In sum, to the extent that the bank in resolution has assets eligible to serve as collateral for normal central bank liquidity facilities, the bank in resolution should have the right to obtain and the central bank the obligation to provide the bank in resolution access to such liquidity facilities, once it has been recapitalized. Together with prompt intervention (on the basis of prompt valuation), access to liquidity should go a very long way to ensuring that the bank in resolution can continue to perform its critical economic functions.
Conclusion
In sum, existing capital requirements – if monitored frequently and enforced promptly – should be adequate to make deposits immune from loss. But they cannot make deposits exempt from suspension. That requires the completion of resolution reform. Two areas stand out: ensuring that the authorities intervene promptly and ensuring that the bank in resolution – once recapitalized via bail-in – has access to adequate liquidity. Prompt valuation supports both of these objectives.

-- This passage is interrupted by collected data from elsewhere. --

HSE06 hybrid DFT gives V_O near the a-ZrO₂/a-Al₂O₃ interface (z = 0.3 Å into a-Al₂O₃ (z = 0 at interface 2), bonding neighbors: 1 Al, 2 Zr) (remark: one site in one model; a metastable level; this method missed its lab check) a (+1/0) charge transition level above the VBM of amorphous ZrO₂ of 3.48 eV, a trap depth below the conduction band of amorphous ZrO₂, +1/0 transition of 1.59 eV, a (+1/0) charge transition level above the VBM of amorphous Al₂O₃ of 3.09 eV and a trap depth below the conduction band of amorphous Al₂O₃, +1/0 transition of 2.35 eV.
{"compound": "a-InGaZnO₄ at a low density of 4.75 g/cm³", "system": "H atom (neighbours Ga at 1.63 Å (which has 3 O), In at 2.25 Å (5 O); nearest O at 2.64 and 2.67 Å) at an O vacancy holding one H (charge +1; as H on metal; the missing O was bonded to 2 Ga and 1 Zn; nearest metals Zn at 2.0 Å, Ga at 2.5 Å, Ga at 3.3 Å, In at 3.6 Å and In at 3.7 Å)", "method": "r²SCAN", "remark": "such values missed their lab check, which had only other elements; a learned potential made the glass; includes a lasting rearrangement of the glass", "²H quadrupole coupling constant C_Q [MHz]": 0.053, "EFG asymmetry parameter η": 0.35}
Simulation summary

Formula & Space group & Method & Density of states at the Fermi level [per eV per atom] \\
\hline
TaSbS4 & P2/m & r2SCAN+rVV10 & 0.15 \\
hexagonal Zr$_{4}$ZnAlN$_{2}$ & P$\bar{6}$m2 & DFT-r2SCAN & 0.34 \\
tetragonal CoRuP & P4/nmm & DFT-r2SCAN & 0.29 \\
YCoIn4 & Cmcm & DFT-r2SCAN & 0.36 \\
tetragonal NbPdAu & I4mm & DFT-r2SCAN & 0.72 \\
ScTi3Pd12 & P4/mmm & DFT-r2SCAN & 0.11 \\
tetragonal Ti$_{4}$FeGe$_{3}$ & I4/mcm & DFT-r2SCAN & 0.59 \\
monoclinic Fe$_{3}$Co$_{2}$Ir$_{4}$ & C2/m & DFT-r2SCAN & 0.69 \\
cubic TaCoNiGa & F$\bar{4}$3m & DFT-r2SCAN & 0.44 \\
monoclinic CaPdAl$_{3}$ & P2$_{1}$/m & DFT-r2SCAN & 0.43 \\
SrNb2F11 & Ibam & DFT-r2SCAN & 0.087 \\
Ba2Ni3Si5 & Ibam & DFT-r2SCAN & 0.40 \\
hexagonal Ba$_{5}$Ga$_{5}$Pb & P$\bar{6}$m2 & DFT-r2SCAN & 0.35 \\
tetragonal Ni$_{4}$Rh$_{3}$ & I4/mmm & DFT-r2SCAN & 0.99 \\
tetragonal LaAuZnAl$_{2}$ & I$\bar{4}$m2 & DFT-r2SCAN & 0.36 \\
cubic Re$_{2}$Co$_{21}$B$_{6}$ & Fm$\bar{3}$m & DFT-r2SCAN & 0.95 \\
orthorhombic Ba$_{2}$AuIn$_{5}$ & Cmcm & DFT-r2SCAN & 0.37 \\
tetragonal Ti$_{2}$AgAu & P4mm & DFT-r2SCAN & 0.50 \\
monoclinic Pd$_{2}$Ag$_{4}$Au$_{5}$ & C2/m & DFT-r2SCAN & 0.29 \\
tetragonal ScCoRu$_{2}$C & P4/mmm & DFT-r2SCAN & 0.40 \\
orthorhombic HfMoMn & Imma & DFT-r2SCAN & 0.61 \\
monoclinic AlTa$_{6}$C$_{3}$S$_{6}$ & C2/m & DFT-r2SCAN & 0.25 \\
cubic ordered Ba$_{0.5}$Sr$_{0.5}$Mg$_{0.5}$Zn$_{0.5}$ & F$\bar{4}$3m & DFT-r2SCAN & 0.80 \\
hexagonal SrAuZn & P$\bar{6}$m2 & DFT-r2SCAN & 0.51 \\
cubic FeIr$_{3}$ & Pm$\bar{3}$m & DFT-r2SCAN & 0.93 \\
orthorhombic BaAuZn$_{2}$Al & Imm2 & DFT-r2SCAN & 0.53 \\
orthorhombic Ir$_{2}$CuZn$_{3}$ & Cmmm & DFT-r2SCAN & 0.16 \\
orthorhombic Ba$_{2}$AgZn$_{3}$ & Fmmm & DFT-r2SCAN & 0.62 \\
monoclinic Sc$_{3}$Mg$_{7}$ & C2/m & DFT-r2SCAN & 0.70 \\
FeIr5Al6 & Cmmm & DFT-r2SCAN & 0.11 \\
HoPdZn & P-62m & DFT-r2SCAN & 0.68 \\
cubic BaAg$_{4}$In & F$\bar{4}$3m & DFT-r2SCAN & 0.44 \\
According to r2SCAN+rVV10, CsLi3At4 (Pm) has a calculated smallest valence-to-conduction band separation at the same k-point of 3.47 eV, a bandgap calculated with spin–orbit coupling (SOC) of 2.68 eV and a calculated direct gap Eg,dir with spin-orbit coupling included of 2.68 eV.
Computed values

LiBaP (P-6m2); r2SCAN+rVV10; mean atomic volume 25 Å3/atom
At the PBEsol ΔSCF on r2SCAN+rVV10 geometries level, a surface Ru atom (bonded to H and 9 Ru; 1.2 Å below the adsorbate-free surface's top heavy atom) beside the adsorbed product of the step H2O → OH* + H* (H2O dissociates at a bond to H) on 0.25 ML O(hcp)/Ru(0001)-(2×2) (surface coverage 0.99 nm⁻²) (remark: the product may have lower forms) shows an E_B(Ru 3d5/2) (E_F = 0, calibrated to one experimental line) of 279.55 eV and a Ru 3d5/2 binding energy shift relative to the substrate peak of -0.44 eV.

Here, banks can make significant further progress. But banks can only go so far on their own. The authorities own the resolution plan, not the bank. The authorities should pull the trigger on resolution as soon as the bank reaches the point of nonviability, and the authorities should make clear that the recapitalized bank in resolution will have access to ordinary central bank liquidity facilities. Taken together, these measures would go a very long way to enable the bank in resolution to continue to perform critical economic functions, including the most critical of all: the deposit function. That would ensure deposits are not only immune from loss but also exempt from suspension in the event a bank fails. Provided the authorities act to implement their own resolution plans correctly, current regulation ensures that banks have enough capital.